250 Years of The Wealth of Nations: A Reminder About the True Sources of Prosperity
What the modern world still misunderstands about the foundations of prosperity.
Want to eliminate poverty in the world?
It helps to understand the principles that actually create prosperity.
Today (March 9, 2026) marks the 250th anniversary of one of the most important books ever written.
On March 9, 1776, Adam Smith published An Inquiry into the Nature and Causes of the Wealth of Nations.
Interestingly, that same year also produced another revolutionary document — the Declaration of Independence — establishing the moral foundation of political freedom at the same time Smith articulated the foundations of economic freedom.
Together, these two works helped shape the modern world.
The Book That Changed How We Understand Prosperity
The Wealth of Nations fundamentally changed how the world understands prosperity and the underlying causes that create it.
Many people claim to want to eradicate poverty and help humanity live in a more prosperous and free society. Yet very few have seriously studied the principles discovered and explained in this remarkable work.
Before Smith, governments largely believed wealth came from:
controlling trade
accumulating gold and silver
protecting domestic industries through tariffs and monopolies
This system was known as mercantilism, and it dominated economic thinking for centuries.
Adam Smith challenged it.
And in doing so, he helped launch modern economic thought.
Smith’s Revolutionary Insight
Smith demonstrated something far more powerful:
Wealth is created by human productivity — by individuals freely exchanging value in markets.

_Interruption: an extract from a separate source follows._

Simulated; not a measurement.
{"formula": "Sr2IrCuAl4", "space_group": "Amm2", "property": "electric field gradients and quadrupole couplings", "method": {"name": "r²SCAN", "program": "our DFT code", "known_error": "In our tests on 74 crystals, 83 quadrupole couplings of various elements lay typically 10% from the measured ones, and within 25% four times in five, though small ones can be far off."}, "notes": ["The gradients are for atoms at rest. Vzz is the tensor's principal value of largest size. A coupling is the size of eQVzz/h, for the isotope's tabulated quadrupole moment Q (Stone, IAEA, INDC(NDS)-0833, 2021). A site's number counts its element's sites in the structure's order. The gradients are calculated with harder PAW data than usual, which can change the gradients at elements other than Ir by about a tenth.", "Spin–orbit coupling is left out, which can move the gradients at and beside Ir. In our tests it moved some heavy elements' by next to nothing, and Bi's in Bi₂Se₃ by over half.", "The gradient at Ir is less sure than the known error says. In our repeats of gradients over 0.3 × 10²¹ V/m² that passed our other checks, our DFT code's and VASP's sizes differed by over a quarter at 17 of 48 sites of Ni and 12 of 44 of Ir, against 4% of all others."], "caution": "Some of these results are doubtful; see the notes after them.", "values": {"sites": {"Sr1": {"Vzz_1e21_V_per_m2": -9.16, "asymmetry": 0.66, "isotope": "87Sr", "quadrupole_coupling_size_MHz": 67.6, "highest_NQR_line_MHz": 10.9}, "Sr2": {"Vzz_1e21_V_per_m2": 6.04, "asymmetry": 0.85, "isotope": "87Sr", "quadrupole_coupling_size_MHz": 44.5, "highest_NQR_line_MHz": 6.98}, "Cu": {"Vzz_1e21_V_per_m2": -1.83, "asymmetry": 0.63, "isotope": "63Cu", "quadrupole_coupling_size_MHz": 9.73, "highest_NQR_line_MHz": 5.18}, "Al1": {"Vzz_1e21_V_per_m2": 3.42, "asymmetry": 0.42, "isotope": "27Al", "quadrupole_coupling_size_MHz": 12.1, "highest_NQR_line_MHz": 3.52}, "Al2": {"Vzz_1e21_V_per_m2": 2.61, "asymmetry": 0.65, "isotope": "27Al", "quadrupole_coupling_size_MHz": 9.27, "highest_NQR_line_MHz": 2.6}}}, "structure": {"cell": {"a": 7.276, "b": 4.17, "c": 11.504}, "sites": [["Sr", "2a", 0, 0, 0], ["Sr", "2b", 0.5, 0, 0.0938], ["Ir", "2a", 0, 0, 0.2682], ["Cu", "2b", 0.5, 0, 0.8225], ["Al", "4c", 0.1877, 0, 0.7303], ["Al", "4c", 0.3126, 0, 0.3665]], "relaxed_in": "r²SCAN", "starting_structure": "a calculated one from the Open Quantum Materials Database"}, "ground_state": {"method": "r²SCAN", "program": "our DFT code", "energy_above_hull_meV_per_atom": 4, "magnetic_order": "none"}, "notes_on_the_results": {"notes": ["By Löwdin's projections, Ir's d orbitals hold 8.27 electrons, and dxy + dx²−y² − (dxz + dyz)/2 − dz² is −0.12, with z along the axis of Vzz. These counts move charge from anions to cations, so they compare only between sites with like neighbours, and to about 0.03 electron. A positive imbalance makes Vzz more positive, but uneven p orbitals, which aren't counted, often outweigh it.", "At Sr1, Sr2, Cu, Al1 and Al2, a coarser mesh of k-points may change the gradient by up to a quarter, or by 0.04 × 10²¹ V/m² where it is small.", "Where the asymmetry is near 1, Vzz's sign and axis say little."]}, "run_times": {"this_property": ["Our DFT code, r²SCAN single point with electric field gradients, 2 runs (8 atoms, 800 eV cutoff): 47 s (1,120 k-points) and 81 s (2,240 k-points) on 16 vCPUs (AMD EPYC).", "Our DFT code, r²SCAN single point (8 atoms, 540 k-points): 31 s on 4 vCPUs (AMD EPYC).", "Together these used 36 vCPU-minutes."]}}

From this insight flowed several fundamental ideas:
Division of labor increases productivity
Prices coordinate information across society
Voluntary trade benefits both sides
Economic freedom leads to prosperity
These ideas helped shape the economic systems that lifted billions of people out of poverty over the next two centuries.
A Timeless Reminder
In an era when economic interventionism — taxes, tariffs, and government controls — is again fashionable (in reality, a regressive step backward), Smith’s work remains a powerful reminder:
Prosperity is not engineered by governments.
It emerges from free individuals producing, trading, and innovating.
One of Smith’s most famous observations captures this idea perfectly:
“It is not from the benevolence of the butcher, the brewer, or the baker that we expect our dinner, but from their regard to their own interest.”
Read the Book
The book is now in the public domain and freely available online.
You can download the full text here:
Free PDF — Liberty Fund Edition
https://oll-resources.s3.us-east-2.amazonaws.com/oll3/store/titles/237/Smith_0206-01_EBk_v6.0.pdf
250 Years Later
Two hundred and fifty years later, the principles Smith articulated remain as true as ever.
Yet in many ways our policy debates still circle around the same misconceptions he worked so hard to dismantle.
At the very least, this anniversary is a reminder that the knowledge exists — for anyone curious enough to return to first principles and understand the true sources of prosperity in human society.
Sometimes the most revolutionary ideas are the ones humanity has already discovered — yet they are forgotten and buried beneath fashionable, intellectually high-sounding “modern” economic theories.



I did not realize that Adam Smith’s Wealth of Nations was published in the same year as the Declaration of Independence. I knew that The Wealth of Nations came out before the Declaration and that the Founding Fathers had read it. I agree with your perspective, it is good food for thought.